The one exception is for compile-time constants (const or #define), in which all of the letters in the identifier are uppercase.
The value of the style is that capitalization has meaning - you can see from the first letter whether you're talking about a class or an object/method. This is especially useful when static class members are accessed.
Order of header inclusion
Headers are included in order from “the most specific to the most general.” That is, any header files in the local directory are included first, then any of my own “tool” headers, such as require.h, then any third-party library headers, then the Standard C++ Library headers, and finally the C library headers.
The justification for this comes from John Lakos in Large-Scale C++ Software Design (Addison-Wesley, 1996):
Latent usage errors can be avoided by ensuring that the .h file of a component parses by itself - without externally-provided declarations or definitions... Including the .h file as the very first line of the .c file ensures that no critical piece of information intrinsic to the physical interface of the component is missing from the .h file (or, if there is, that you will find out about it as soon as you try to compile the .c file).
If the order of header inclusion goes “from most specific to most general,” then it's more likely that if your header doesn't parse by itself, you'll find out about it sooner and prevent annoyances down the road.
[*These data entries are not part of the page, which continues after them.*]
Surrogate-model predictions

[estimated HSE06] o-HfO2 [Pca21], (Ni_i + Va_O) complex (remark: shallow levels aren't counted): transition level below conduction band (0/-1) = 1.01 eV
[ML-predicted HSE06] α-Al2O3, (F_O + B_Al) complex: binding energy (positive if they attract) (between neutral defects) = 1.93 eV
[ML-predicted HSE06] monoclinic ZrO2 [P21/c], C on Zr's site next to Ta on Zr's site: binding energy (positive if they attract) (C_Zr(+2) + Ta_Zr(+1) → C_Zr–Ta_Zr(+3)) = 0.11 eV
[surrogate HSE06] MgO, (C_i + F_O) complex: binding energy (positive if they attract) (between neutral defects) = 2.98 eV
[ML-predicted HSE06] 4H-SiC, complex of vanadium at the Si position and Ga at the Si position (remark: shallow levels aren't counted): transition level above valence band (-1/-2) = 2.56 eV
[surrogate HSE06] ZnO, (La_Zn + C_O) complex: binding energy (positive if they attract) (C_O(+4) + La_Zn(+1) → C_O–La_Zn(+5)) = -1.01 eV
[ML-predicted HSE06] β-Ga2O3, (Zr_Ga + Mo_Ga) complex: binding energy (positive if they attract) (Fermi level at mid-gap) = -0.3 eV
[estimated HSE06] cuprite (Cu2O), (Y_Cu + Ti_Cu) complex: binding energy (positive if they attract) (Fermi level at mid-gap) = -0.36 eV
[surrogate HSE06] monoclinic HfZrO4 [Pc], (O_i + Sc_Zr) complex, alloy in an ordered configuration: binding energy (positive if they attract) (Sc_Zr(-1) + O_i(0) → Sc_Zr–O_i(-1)) = 0.25 eV
[ML-HSE06] bixbyite In2O3, (Na_i + C_O) complex: binding energy (positive if they attract) (between neutral defects) = 0.06 eV
[surrogate HSE06] zircon-type ZrSiO4 [I41/amd], Sb diffusing interstitially, 1+ charge state: migration barrier = 0.64 eV
[surrogate HSE06] rutile GeO2 [P42/mnm], O-vacancy-assisted migration of O-site C, neutral charge state: migration barrier = 2.88 eV
[ML-estimated HSE06] wurtzite BeO [P63mc], (Zn_Be + Zn_Be) complex: binding energy (positive if they attract) (Zn_Be(0) + Zn_Be(+1) → Zn_Be–Zn_Be(+1)) = 0.19 eV
[estimated HSE06] GaN, (Cl_i + In_Ga) complex: binding energy (positive if they attract) (Fermi level at the valence band's top) = 0.03 eV
[ML-estimated HSE06] GaAs, (Re_Ga + F_As) complex: binding energy (positive if they attract) (Fermi level at mid-gap) = 0.83 eV
[ML-HSE06] 2H-WSe2 [P63/mmc], (P_Se + Ge_W) complex (remark: shallow levels aren't counted): transition level above valence band (-2/-3) = 1.32 eV
[surrogate r2SCAN] AlAs, Co diffusing interstitially, 3+ charge state: migration barrier = 1.24 eV
[estimated HSE06] β-Si3N4, (Va_Si + S_N) complex (remark: shallow levels aren't counted): transition level above valence band (+1/0) = 0.69 eV
[surrogate r2SCAN] HfSiO4 [I41/amd], Br migration by the vacancy mechanism, zircon-type, on O's site, paired with a vacancy of O, charge +1: migration barrier = 4.16 eV
[ML-estimated HSE06] AlN, (Cl_i + C_N) complex: binding energy (positive if they attract) (Fermi level at mid-gap) = 1.87 eV
[ML-predicted HSE06] hexagonal La2O3, (Cr_i + Na_La) complex (remark: shallow levels aren't counted): transition level above valence band (-1/-2) = 4.13 eV
[estimated HSE06] bixbyite Y2O3, (Va_O + Sn_Y) complex: binding energy (positive if they attract) (Sn_Y(-1) + v_O(+1) → Sn_Y–v_O(0)) = 1.23 eV
[ML-predicted HSE06] Si, (N_i + Al_Si) complex: binding energy (positive if they attract) (Fermi level at mid-gap) = 1.07 eV
[ML-estimated HSE06] cubic C [Fd-3m], (C_i + Si_C) complex (remark: shallow levels aren't counted): transition level below conduction band (0/-1) = 1.97 eV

Include guards on header files
Include guards are always used inside header files to prevent multiple inclusion of a header file during the compilation of a single .cpp file. The include guards are implemented using a preprocessor #define and checking to see that a name hasn't already been defined. The name used for the guard is based on the name of the header file, with all letters of the file name uppercase and replacing the ‘.' with an underscore. For example:
// IncludeGuard.h
#ifndef INCLUDEGUARD_H
#define INCLUDEGUARD_H
// Body of header file here...
#endif
// INCLUDEGUARD_H
The identifier on the last line is included for clarity. Although some preprocessors ignored any characters after an #endif, that isn't standard behavior and so the identifier is commented.
Use of namespaces
In header files, any “pollution” of the namespace in which the header is included must be scrupulously avoided. That is, if you change the namespace outside of a function or class, you will cause that change to occur for any file that includes your header, resulting in all kinds of problems. No using declarations of any kind are allowed outside of function definitions, and no global using directives are allowed in header files.
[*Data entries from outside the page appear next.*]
Calculated results with some random noise added

| compound | space group | case | method | result |
|---|---|---|---|---|
| beta-silicon nitride | - | Ti–vacancy complex (Ti<sub>Si</sub>–V<sub>N</sub>) | approximate HSE06 | E<sub>b</sub> (positive means attraction) for Ti<sub>Si</sub>′ + V<sub>N</sub>′′ → (Ti<sub>Si</sub>-V<sub>N</sub>)′′′ 1.41 eV |
| copper | Fm-3m | O<sub>i</sub> diffusion, fcc | approximate r2SCAN | E<sub>m</sub> (3D) 0.66 eV |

Surrogate-model predictions

crystal & method & remark & work of separation (WoS) [J m-2] \\
\hline
Pm-3m ScPd3(110)/P6_3/mmc AgAlO2(10-10) interface & ML-estimated r2SCAN+rVV10 & this method failed a lab check: work of separation & 1.8 \\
Estimated by a model fitted to DFT

ML-HSE06 predicts that the Sn_Hf-Mn_i complex in monoclinic HfO2 (remark: shallow levels aren't counted) has a 0/-1 ionization level above the VBM of 4.27 eV.
ML-estimated HSE06 predicts that interstitial F and one Na atom in an interstitial position on neighbouring sites in α-quartz SiO2 (remark: shallow levels aren't counted) has a 0/-2 level relative to the VBM of 7.52 eV.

In cpp files, any global using directives will only affect that file, and so in this book they are generally used to produce more easily-readable code, especially in small programs.
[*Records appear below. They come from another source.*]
Machine-learning estimates, not calculations

crystal & method & remark & result \\
\hline
P4/mcc NbTe4(100) on P63mc CdS(10-10) & ML-estimated r2SCAN+rVV10 & this method failed a lab check: work of separation & interface separation energy 0.3 J/m^2 \\
hexagonal Tm(101̄0) covered by tetragonal MoO₂(101) & ML-estimated r2SCAN+rVV10 & - & interface separation energy 4.48 J/m^2 \\
hexagonal BeO(101̄0) covered by cubic ScSe(100) & ML-estimated r2SCAN+rVV10 & this method failed a lab check: work of separation & interface separation energy 0.41 J/m^2 \\
Fm-3m InTe(100) on I4/mmm In(110) & ML-estimated r2SCAN+rVV10 & - & interface separation energy 0.72 J/m^2 \\
trigonal TiSe₂(0001) covered by cubic LaPd₃(111) & ML-estimated r2SCAN+rVV10 & - & interface separation energy 1.65 J/m^2 \\
cubic TiC(100) covered by orthorhombic HfGe₂(001) & ML-estimated r2SCAN+rVV10 & - & interface separation energy 2.27 J/m^2 \\
P6/mmm ZrB2(0001) on R-3c LaAlO3(01-12) & ML-estimated r2SCAN+rVV10 & this method failed a lab check: work of separation & interface separation energy 1.97 J/m^2 \\
Cmcm ScGe(111) on P63/mcm Hf5Ge3(10-10) & ML-estimated r2SCAN+rVV10 & - & interface separation energy 3.09 J/m^2 \\
ilmenite-structured ZnTiO₃(101̄4) with an Ir(111) overlayer & ML-estimated r2SCAN+rVV10 & this method failed a lab check: a work of adhesion's change between two substrates & work of interfacial separation per unit area 1.44 J/m^2 \\
trigonal CaMg₂Sb₂(0001) covered by trigonal CaI₂(0001) & ML-estimated r2SCAN+rVV10 & - & interface separation energy 0.24 J/m^2 \\
I4/m Nb5Se4(100) on Pm-3m YB6(110) & ML-estimated r2SCAN+rVV10 & - & interface separation energy 1.15 J/m^2 \\
cubic Ag(110) covered by cubic NdTe(100) & ML-estimated r2SCAN+rVV10 & - & interface separation energy 1.17 J/m^2 \\
Im-3m Na(111) on Pm-3m SmRh(111) & ML-estimated r2SCAN+rVV10 & - & interface separation energy 1.4 J/m^2 \\
cubic YMg(100) covered by cubic ScPt₃(110) & ML-estimated r2SCAN+rVV10 & - & interface separation energy 4.97 J/m^2 \\
orthorhombic V₂C(110) covered by hexagonal VB₂(101̄1) & ML-estimated r2SCAN+rVV10 & - & interface separation energy 4.77 J/m^2 \\
B-terminated aluminium diboride-structured MgB₂(101̄4) with a Ca(111) overlayer & ML-estimated r2SCAN+rVV10 & this method has passed no lab check, and failed one on pairs that react & work of interfacial separation per unit area 1.99 J/m^2 \\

Use of require( ) and assure( )
The require( ) and assure( ) functions defined in require.h are used consistently throughout most of the book, so that they may properly report problems. If you are familiar with the concepts of preconditions and postconditions (introduced by Bertrand Meyer) you will recognize that the use of require( ) and assure( ) more or less provide preconditions (usually) and postconditions (occasionally). Thus, at the beginning of a function, before any of the “core” of the function is executed, the preconditions are checked to make sure everything is proper and that all of the necessary conditions are correct. Then the “core” of the function is executed, and sometimes some postconditions are checked to make sure that the new state of the data is within defined parameters. You'll notice that the postcondition checks are rare in this book, and assure( ) is primarily used to make sure that files were opened successfully.